Adrian Cooke: The Devil’s Rope
Photo: Adrian Cooke. Adrian Cooke, The Devil’s Rope (fragment of the exhibition) – Constellation (side view), 2017, carved OSB (oriented strand board) wood

Adrian Cooke: The Devil’s Rope

March 4 - April 9

by Michael Turner

Presenting Partner: The Flanagan Foundation

Barbed wire, also known as “the devil’s rope,” is a mid-19th-century US invention designed to keep livestock within pasture lands that were once part of the “Open Range.” In the next century, barbed wire was used as a battlefield obstacle in the no man’s land of World War I, and later in prisoner-of-war camps. Today we know it as a marker of private (and sometimes government) property. Though Adrian Cooke is aware of barbed wire’s history, he seems to have a particular interest in its formal elements.

Working largely in sculpture and water-
colour, Cooke presents a new body of work that emphasizes barbed wire’s variable patterns and textures relative to the Prairie region in which he lives. For Cooke, the imposition of barbed wire fencing on the natural landscape produces a range of narratives, from protection to encroachment. He has fashioned works that allude to the histories of these narratives as well as their potential consequences. 

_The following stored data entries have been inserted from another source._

* melt-quenched amorphous Bi<sub>65</sub>P<sub>35</sub>: ML-DFT-r2SCAN (remark: a learned potential made the glass) density (d) 7.12 g/cc
* glassy Ag<sub>31</sub>Te<sub>69</sub>: ML-r2SCAN with HSE06's shift (remark: a learned potential made the glass; this method failed a lab check) estimated optical band gap E<sub>g</sub> from the Tauc plot 0.42 eV
* amorphous Ge37Ga4Ta8Se51: ML-r2SCAN+D3 (remark: a learned potential made the glass) energy of formation -0.29 eV/atom
* (11-2)-oriented PbSnGe<sub>2</sub>Se<sub>4</sub> surface in Cm: ML-r2SCAN+rVV10 γ<sub>surf</sub> 0.39 J/m2
* (310)-oriented HfRu<sub>8</sub> surface in C2/m: ML-DFT-r2SCAN vacuum work function 4.65 eV
* Na<sub>3</sub>MnAs<sub>2</sub> in Ibam: ML-DFT-PBEsol bulk modulus B 30.0 GPa
* In0.625Ga0.375As/In0.3125Ga0.6875As0.5P0.5 on InP(110): ML-HSE06 + spin-orbit coupling (remark: this method failed a lab check) conduction-band edge of the second layer above that of the first layer 0.15 eV
* La<sub>7</sub>InAl<sub>7</sub>VO<sub>24</sub> in P1: ML-DFT-r2SCAN bulk modulus B 191 GPa
* Rb<sub>2</sub>RuTe<sub>3</sub>O<sub>12</sub> in P-1: ML-r2SCANh estimated band-gap energy 1.72 eV
* Lu<sub>2</sub>O<sub>2</sub>(O<sub>2</sub>) in C2/m: ML-DFT-HSE06 high-frequency dielectric constant 3.71
* Hf<sub>3</sub>NbPd<sub>2</sub> in P4/mmm: ML-DFT-r2SCAN intrinsic resistivity at 300 K 34.3 μΩ-cm
* trigonal PtSe<sub>2</sub>(0001)/cubic Ti<sub>3</sub>AlN(111): ML-r2SCAN+rVV10 (remark: this method failed a lab check) interfacial work of separation 2.23 J/m2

Q: What does ML-r2SCAN+rVV10 with HSE06 band edges give for NiAl (110)/LaGaO3 (010)?
A: The electron barrier is 2.40 eV.

Task: estimate the ML model of a learned potential result for amorphous S-Ga-Si-Ge (25 at.% Ga, 15 at.% Si and 5 at.% Ge, balance S).
Answer: density 2.80 g/cm³

Q: What does ML-RPBE give for the (01-12) face of Ba5Si (P-3m1, trigonal)?
A: The adsorption energy of N by RPBE is -0.95 eV.

Task: estimate the ML-r²SCAN result for Ni3Ge (Fm-3m, cubic).
Answer: estimated band gap 0.00 eV

Q: What does ML-r2SCAN+rVV10 give for TlAlAs2 (I-42d, tetragonal)?
A: The bulk modulus is 63 GPa.

Q: What does ML-r2SCAN with HSE06's shift give for amorphous Sn-Si-In-O (cation ratio Sn:Si:In = 67:21:12) (remark: a learned potential made the glass; this method failed a lab check)?
A: The estimated Tauc gap is 2.68 eV.

Task: estimate the ML-r²SCAN result for amorphous Mg22.1Hf20.4O46.6N10.9 (remark: a learned potential made the glass).
Answer: static dielectric constant 16.4

Q: What does ML-r2SCAN+rVV10 give for Re (0001)/Ta3N5 (110) (remark: this method failed a lab check)?
A: The work of separation is 2.32 J/m².

Task: estimate the ML model of the study of adsorption in HSE06+D4 (starting from r2SCAN's structures) result for the (0001) face of Ni3Pd2 (R-3m, rhombohedral).
Answer: adsorption energy of O by HSE06+D4 2.11 eV

Q: What does ML-r2SCAN+rVV10 give for TlIn3P4 (P-43m)?
A: The shear modulus is 31.7 GPa.

Q: What does ML-r²SCAN give for amorphous Se-Ge-As (22 at.% Ge and 5 at.% As, balance Se) (remark: a learned potential made the glass)?
A: The static dielectric constant is 8.0.

Task: estimate the ML-r²SCAN result for the (310) face of Er2MgRu (Pm-3m, cubic).
Answer: surface energy 1.22 J/m2

Task: estimate the ML-r2SCAN and HSE06 result for Bi2CuFeO6 (R3).
Answer: static permittivity 44.5

Q: What does ML-r2SCAN+rVV10 with HSE06 band edges give for magnesium at the aluminum position in GaAlSb2 (I-42d, tetragonal) (remark: further charges may be stable)?
A: The transition level above valence band (0/-1) is 0.01 eV.

Q: What does ML-r²SCAN give for the (110) face of Tc3P (I-42m, tetragonal)?
A: The work function is 4.40 eV.

Q: What does an ML model of a dielectric-dependent hybrid with spin–orbit coupling give for β-Al1.25Ga0.75O3/β-Al0.75Ga1.25O3 on β-Al1.5In0.5O3(001) (remark: this method failed a lab check)?
A: The hole barrier from the first layer into the second is -0.15 eV.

Most notable in this exhibition is a series of three-dimensional wall works based on variations of the barbed form. To produce this series, Cooke began first with laminated sheets of wood, which he carved into shapes, cutting and gluing them together, then sanding and burning their surfaces before rubbing into them an enamel stain to give them a rusty, time-worn patina. While some of these works appear as abstractions, others are more overt. In one “barb” we see a bird shape that has us wondering if its referent has been displaced by agricultural expansion, in another, a jet fighter, like those on the tarmac at CFB Cold Lake.